Greta Gerwig co-wrote with Noah Baumbach (director) and stars in this zany “Holly Golightly”, flippantly glib, inherently intelligent tale of thirty-year-old “Brook”, mistress of countless capabilities but a master of none; Gerwig is sensational in the role; Brook is a flame, dynamic, compelling, an addictive force that cements the devotion of her potential “stepsister” “Tracy”, (Lola Kirke, devastatingly divine), college freshman, a writer, floundering in the gestation period; Tracy seeks out Brook; instantly smitten, a sycophant who drinks Brook’s kool-aid, she’s the disciple, devotee Brook craves.
Brook ceaselessly prattles, elaborating on her schemes, dreams, knowing the unlikeness of their actuality; Tracy’s fascination narrates the scenario and coins Brook as “Mistress America”; a chapter in two women’s lives destined to alter their paths; paths that pander the streets and nightlife of New York City; peruse the transitional site of “Mom’s Restaurant” a scatter-brained concept of combining a hair salon, art gallery with homey, maternal recipes.

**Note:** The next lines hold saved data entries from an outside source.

Simulation summary

We ran PBEsol on the neutral Pd vacancy in PdSeTe in P3m1 (27-atom cell, from the pure elements) and found that its ΔEf is 1.56 eV.
When a neutral Cd vacancy (site 6 of 6) in Cd6Se5Te in P1 (24-atom cell, from the pure elements) is calculated with MS2 (remark: doubtful: it includes the strain energy of another functional's geometry), the ΔEf is 3.23 eV.
We ran WC on neutral antisite Ta on the Nb sublattice in NbSi6Ta2 in C222 (36-atom cell, from the pure elements) (remark: doubtful: it includes the strain energy of another functional's geometry) and found that its ΔEf is 0.24 eV.
We ran r2SCAN on a neutral Sn vacancy in a sheet of Sn2ZrPtS4Se4 (36-atom cell, from the pure elements) and found that its ΔEf is 3.62 eV.
When neutral antisite Pd on the Ni sublattice in L12 Ni3Pd (32-atom cell, Pd-rich) is calculated with PBE, the ΔEf is 0.17 eV.
When neutral Li in an interstitial position in CoGa2O4 in Fd-3m (28-atom cell, from the pure elements) is calculated with revPBE (remark: doubtful: it includes the strain energy of another functional's geometry), the ΔEf is 0.42 eV.
When neutral antisite Cr on the Mn sublattice in Cr2MnS4 in I41/amd (28-atom cell, from the pure elements) is calculated with SCAN (remark: doubtful: it includes the strain energy of another functional's geometry), the ΔEf is 0.67 eV.
We ran PBEsol on the neutral O vacancy in cubic perovskite KO3Ta (35-atom cell, from the pure elements) and found that its ΔEf is 6.01 eV.
When neutral antisite Ge on the Si sublattice in ordered Ge0.5Si0.5O2 in Cmmm (24-atom cell, from the pure elements) is calculated with PBE (remark: doubtful: it includes the strain energy of another functional's geometry), the ΔEf is 3.16 eV.
We ran MACE-MPA-0 (machine-learned potential) on the neutral Ge vacancy in Ga2GeMgN4 in I-4 (40-atom cell, from the pure elements) and found that its ΔEf is 8.42 eV.
We ran PET-MAD-S 1.6 (machine-learned potential) on the neutral C vacancy (site 2 of 3) in C3Hf2Zr2 in R3m (28-atom cell, from the pure elements) and found that its ΔEf is 2.17 eV.
We ran PBEsol on neutral antisite Zn on the Cd sublattice (site 3 of 3) in Cd3MgO6Zn2 in P3m1 (48-atom cell, from the pure elements) and found that its ΔEf is -1.08 eV.
We ran LDA on the neutral N vacancy (next to 1 Ge and 2 Si) in ordered Ge0.5Si2.5N4 in I-4 (28-atom cell, from the pure elements) (remark: doubtful: it includes the strain energy of another functional's geometry) and found that its ΔEf is 5.00 eV.
We ran LDA on the neutral Si vacancy in CdGe2Li2Si in R3m (24-atom cell, from the pure elements) (remark: doubtful: it includes the strain energy of another functional's geometry) and found that its ΔEf is 0.77 eV.
We ran PBEsol on a neutral W vacancy (site 1 of 2) in NbW2MoSi8 in P2/m (24-atom cell, from the pure elements) (remark: doubtful: it includes the strain energy of another functional's geometry) and found that its ΔEf is 3.75 eV.
When the neutral O vacancy in rutile O2Sn (24-atom cell, Sn-rich) is calculated with LDA, the ΔEf is 1.71 eV.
Calculated properties

[PET-OMAD-S (machine-learned potential)] Al2B5N4As3 (Imm2) (remark: without LO-TO splitting): highest Γ-point phonon frequency = 1045 1/cm
[HSE06] Y2Pd4In3 (P-3m1): calculated E_g = 0.0 eV
[PET-MAD-S 1.6 (machine-learned potential)] Ti4InSiN2 (P-6m2): cell volume per atom = 13 Å³/atom
[SCAN0] BaMgF4 (Cmcm): calculated E_g = 10.5 eV [measured: BaMgF4 (Cmc21): optical gap 9.5 eV (absorption onset from transmission and excitation spectra)]
[PBEsol] SnPb4SeTe4 (I4/mmm) (remark: doubtful: the gap is so narrow that the bands may be inverted): hole conductivity effective mass (directional harmonic mean) = 0.084 m_0
[r2SCAN] Pd3Se4 (C2/m), uniaxial strain ε = -0.5% along [100]: mean density of states in a window of roughly ±0.2 eV centred on E_F = 0.447 states/eV per atom
[rVV10] OsF2I2 (Cmmm): Hill-averaged shear modulus G_H = 14.72 GPa, Hill-averaged Young's modulus = 36.09 GPa, highest phonon frequency at q = 0 for the cell used in the calculation = 521.0 1/cm, Poisson's ratio (Hill) = 0.226
[PBEsol] TiCr2B4 (Immm): calculated E_g = 0.0 eV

post-titanite CaGe$_{2}$O$_{5}$, vanadium-for-germanium substitution (6-fold site), 1 in 8 / r²SCAN / lattice parameter a: 7.339 Å / unit cell dimension b: 8.282 Å / unit-cell parameter c: 5.752 Å / mean dopant–neighbour distance over the 6 closest atoms: 1.930 Å / relative change in volume per atom: 0.706 %
RuCoCu$_{2}$Al$_{6}$ in P3m1, neutral aluminum antisite on the ruthenium site, 40-atom cell, from the pure elements / PET-OMat-S (machine-learned potential) / E$_{form}$: 1.8 eV
Ba2Sr2Zn in I4/mmm, Ca substituting for Ba, 25% Ca / PBEsol / average DOS within approximately ±0.4 eV of the Fermi level: 1.130 states/eV per atom
Sr$_{2}$Ag$_{4}$TeS$_{3}$ in Amm2 / LDA (remark: doubtful: it includes the strain energy of another functional's geometry) / formation energy per atom: -0.8 eV/atom
Hf2ZrTaS8 in P2/m, neutral Zr-on-Hf antisite (site 1 of 2), 24-atom cell, from the pure elements / MACE-MPA-0 (machine-learned potential) (remark: doubtful: it includes the strain energy of another functional's geometry) / E$_{form}$: 0.2 eV
TiPdSi in P-62m, Ta substituting for Ti, 1 in 9 / PBEsol / average DOS within approximately ±0.4 eV of the Fermi level: 0.585 states/eV per atom
PdNi7 in R-3m, (11-20) surface, 5.0 Å film / r²SCAN / surface energy γ: 2.2 J/m^2
CuAlSnSe$_{4}$ in I$\bar{4}$, bromine-for-selenium substitution, 1 in 20 / HSE06 / calculated maximum bandgap in the neighbourhood of the Fermi energy: 0.781 eV / calculated highest occupied to lowest unoccupied eigenvalue gap: 0.781 eV / net spin magnetization integrated over the cell: 1 Bohr magnetons / largest single-site spin moment (m$_{max}$): 0.202 Bohr magnetons; vs experimental value: undoped CuAlSnSe4 (tetragonal): band gap = 1.9 eV
Sc5Ge2Te2 in Cmce / r2SCAN+SOC / average DOS within approximately ±0.4 eV of the Fermi level: 0.789 states/eV per atom
LaCuO$_{2}$ in P6$_{3}$/mmc, nickel-for-copper substitution, 1 in 8 / vdW-DF-C09 / calculated maximum bandgap in the neighbourhood of the Fermi energy: 1.555 eV / calculated highest occupied to lowest unoccupied eigenvalue gap: 0.000 eV
ZrGa$_{2}$Al (100) surface in I$\bar{4}$m2, 5.8 Å film / MACE-MPA-0 (machine-learned potential) / surface energy γ: 1.5 J/m^2
Rh2AgSn4 in R-3m, Ru substituting for Rh, 1 in 8 / r²SCAN / lattice parameter a: 4.270 Å / unit-cell parameter c: 28.19 Å / mean dopant–neighbour distance over the 8 closest atoms: 2.719 Å / relative change in volume per atom: 0.012 %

The quest for investors leads them to Greenwich, Conn. where Brook’s wealthy ex-boyfriend “Dylan” (Michael Chernus) and his wife “Mamie-Claire” (Heather Lind) live in suburbia splendor (versus Brook’s hovel in Times Square); incisive dialogue unveils the foibles, vindictiveness of the characters; meanness, cruelty ooze from sundry sources, brilliantly flaying Tracy’s idolatry and Brook’s fragile illusions.
We’ve all, at one time in our lives, met “Brook” or “Burt”; mesmerizing, charming, touching the “hem” or “cuff” of their garment is enough to send electric vibes from “sole to crown”; ultimately, like supernovas, their energy evaporates along with their aura.
Greta Gerwig understands the “Brooks” of the world and gifts viewers her insightful, prescient perceptions.